The amendments are about, on the one hand, certainty for the company by enabling the chairman to settle matters relating to the admissibility of votes in accordance with the articles and, on the other, sufficient remedies for members to challenge a decision if it was not reached properly. I think that we have now achieved the right balance.
Government Amendment No. 195 to Clause 286 is a minor amendment to tidy up the drafting of provisions about member requests for general meetings, resolutions and so on. They make the drafting consistent throughout the Bill.

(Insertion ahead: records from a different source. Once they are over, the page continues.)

Calculated properties

Compound  Symmetry  System  Method  Remark  Result
FeGa₃  P4₂/mnm  -  r2SCAN+rVV10  -  calculated largest Eg near the Fermi energy 0.577 eV; calculated energy of the lowest unoccupied state relative to the highest occupied state 0.577 eV
CuHg₂BSe₄  I4̄  -  HISS+SOC  -  calculated largest Eg near the Fermi energy 1.135 eV; calculated energy of the lowest unoccupied state relative to the highest occupied state 1.135 eV
ZrGe  Pnma  (110) surface, 6.8 Å film  PBEsol  -  N(E) within ~0.2 eV of EF 0.675 states/eV per atom
FeAl2B2  P4/mbm  Ge substituting for Al, 1 in 16  HSE06  doubtful: the cell isn't fully relaxed  N(E) within ~0.4 eV of EF 0.183 states/eV per atom; spin polarisation of the electronic states near the Fermi level -17.88 %; cell spin magnetic moment 9.309 μ_B; max. atomic spin moment ms 1.637 μ_B
GeSSe  P21/c  sheet, 1 layer  LDA  -  conduction band minimum below the vacuum level 4.0 eV
MgPtPdGe(110) surface  F4̄3m  8.8 Å thick  MS-B86bl  doubtful: it includes the strain energy of another functional's geometry  specific surface energy 0.8 J m-2
GaAlSeS  P3m1  -  PET-OMat-S+D3(BJ) (machine-learned potential)  -  atomic volume 23 Å³/atom
CaZrIr₂(110) surface  P4/mmm  11.4 Å thick  HSE03  -  electron work function 3.7 eV
WS3  Pm-3m  -  PBEsol  -  Voigt–Reuss–Hill shear modulus 43.30 GPa; modulus of elasticity (Hill average) 113.9 GPa; stiffness matrix element C11 238.4 GPa; stiffness matrix element C12 35.14 GPa; stiffness matrix element C44 22.38 GPa; VRH Poisson's ratio 0.316
KBiS₂(101̄0) surface  P3̄m1  10.5 Å thick  LAK  doubtful: it includes the strain energy of another functional's geometry  specific surface energy 0.4 J m-2
CsNaCd2Sb2  P-3m1  (11-20) surface, 9.7 Å film  LDA  -  conduction band minimum below the vacuum level 3.2 eV
MgLa₂NbO₆  R3̄  -  PBEsol+DMFT  -  calculated band-gap energy 0.4 eV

Government Amendment 196 to Clause 288 relates to a situation where a company fails to hold a general meeting in response to a member request. It makes sure that the cost of the meeting can be recouped from the directors, whether they are engaged directly or via a service company.
Government amendments to Clause 290 improve the drafting by clarifying how AGMs can be called on short notice. Government Amendments Nos. 199, 202 and 203 to Clauses 297, 321 and 325 add a cross-reference to ensure that companies are aware of their potential obligations under Part 9. Amendment No. 204 to Clause 333 corrects a drafting error.

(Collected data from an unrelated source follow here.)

First-principles data

At the ωB97X-D3(BJ) level, gaseous CoMe(CO) (name: carbonyl(methyl)cobalt) shows a shortest central atom–ligand distance d(Co–C) of 1.833 Å, a maximum Co–C distance (central atom to ligand) of 1.983 Å and a θ(C–Co–C) of 179 degrees.

According to ωB97X-D3(BJ), gaseous Co(allyl)(CO)3 (name: (allyl)tricarbonylcobalt) has a shortest central atom–ligand distance d(Co–C) of 1.784 Å, a maximum Co–C distance (central atom to ligand) of 2.065 Å, a smallest C–Co–C bond angle of 97 degrees, a widest angle at cobalt between two Co–C bonds of 107 degrees, a smallest C-Co-allyl angle of 109 degrees and a largest C-Co-allyl angle of 118 degrees.

At the PBE0-D3(BJ) level, gaseous Co(EtCp)2 (remark: a ground state's spin is unsure) shows a shortest Co-C distance, centre to ligand of 2.072 Å, a longest Co–C coordination distance at the Co center of 2.134 Å, a q(Co) of the central atom, IAO of 0.92 e and a net atomic charge of the central cobalt atom by Bader partitioning of 0.74 e.

According to ωB97X-D3(BJ), gaseous Co(allyl)(CO)2⁻ (doublet, anion of: (allyl)dicarbonylcobalt) has a shortest central atom–ligand distance d(Co–C) of 1.753 Å, a maximum Co–C distance (central atom to ligand) of 2.130 Å, a θ(C–Co–C) of 114 degrees, a smallest C-Co-allyl angle of 116 degrees and a largest C-Co-allyl angle of 122 degrees.

At the ωB97X-D3(BJ) level, gaseous CoCp(CO)(PH3)⁻ (doublet, anion of: carbonyl(cyclopentadienyl)(phosphine)cobalt) shows a shortest central atom–ligand distance d(Co–C) of 1.766 Å, a maximum Co–C distance (central atom to ligand) of 2.297 Å, a cobalt–phosphorus distance of 2.170 Å, a ∠(C–Co–Cp_cent) of 138 degrees, an angle between the Co–C and Co–P bonds of 95 degrees and a Cg–Co–P angle (Cg = Cp ring centroid) of 127 degrees.

According to ωB97X-D3(BJ), gaseous CoMe(CO)2⁻ (doublet, anion of: dicarbonyl(methyl)cobalt) has a shortest central atom–ligand distance d(Co–C) of 1.767 Å, a maximum Co–C distance (central atom to ligand) of 2.042 Å, a smallest C–Co–C bond angle of 95 degrees and a widest angle at cobalt between two Co–C bonds of 135 degrees.

At the ωB97X-D3(BJ) level, gaseous CoCp(CNMe) (name: (cyclopentadienyl)(methyl isocyanide)cobalt) shows a shortest central atom–ligand distance d(Co–C) of 1.853 Å, a maximum Co–C distance (central atom to ligand) of 2.237 Å and a ∠(C–Co–Cp_cent) of 140 degrees.

According to PBE0-D3(BJ), gaseous CoEt(CO)4 has a shortest Co-C distance, centre to ligand of 1.775 Å, a longest Co–C coordination distance at the Co center of 2.073 Å, a q(Co) of the central atom, IAO of 0.68 e and a net atomic charge of the central cobalt atom by Bader partitioning of 0.61 e.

Amendment No. 208 inserts a new clause to ensure clarity and consistency in the calculation of time periods in relation to meetings and resolutions. It responds to concerns raised in another place about whether, in calculating periods of notice, the date of the notice and the date of the meeting are supposed to be excluded. Amendment No. 248 to Clause 406 is a drafting improvement on a similar point.
Moved, That that the House do agree with the Commons in their Amendment No. 156.(Lord Sainsbury of Turville.)
On Question, Motion agreed to.
Lord Sainsbury of Turville: My Lords, I beg to move that the House do agree with the Commons in their Amendments Nos. 157 to 211.
Moved accordingly, and, on Question, Motion agreed to.
Lord McKenzie of Luton: My Lords, I beg to move that the House do agree with the Commons in their Amendment No. 212.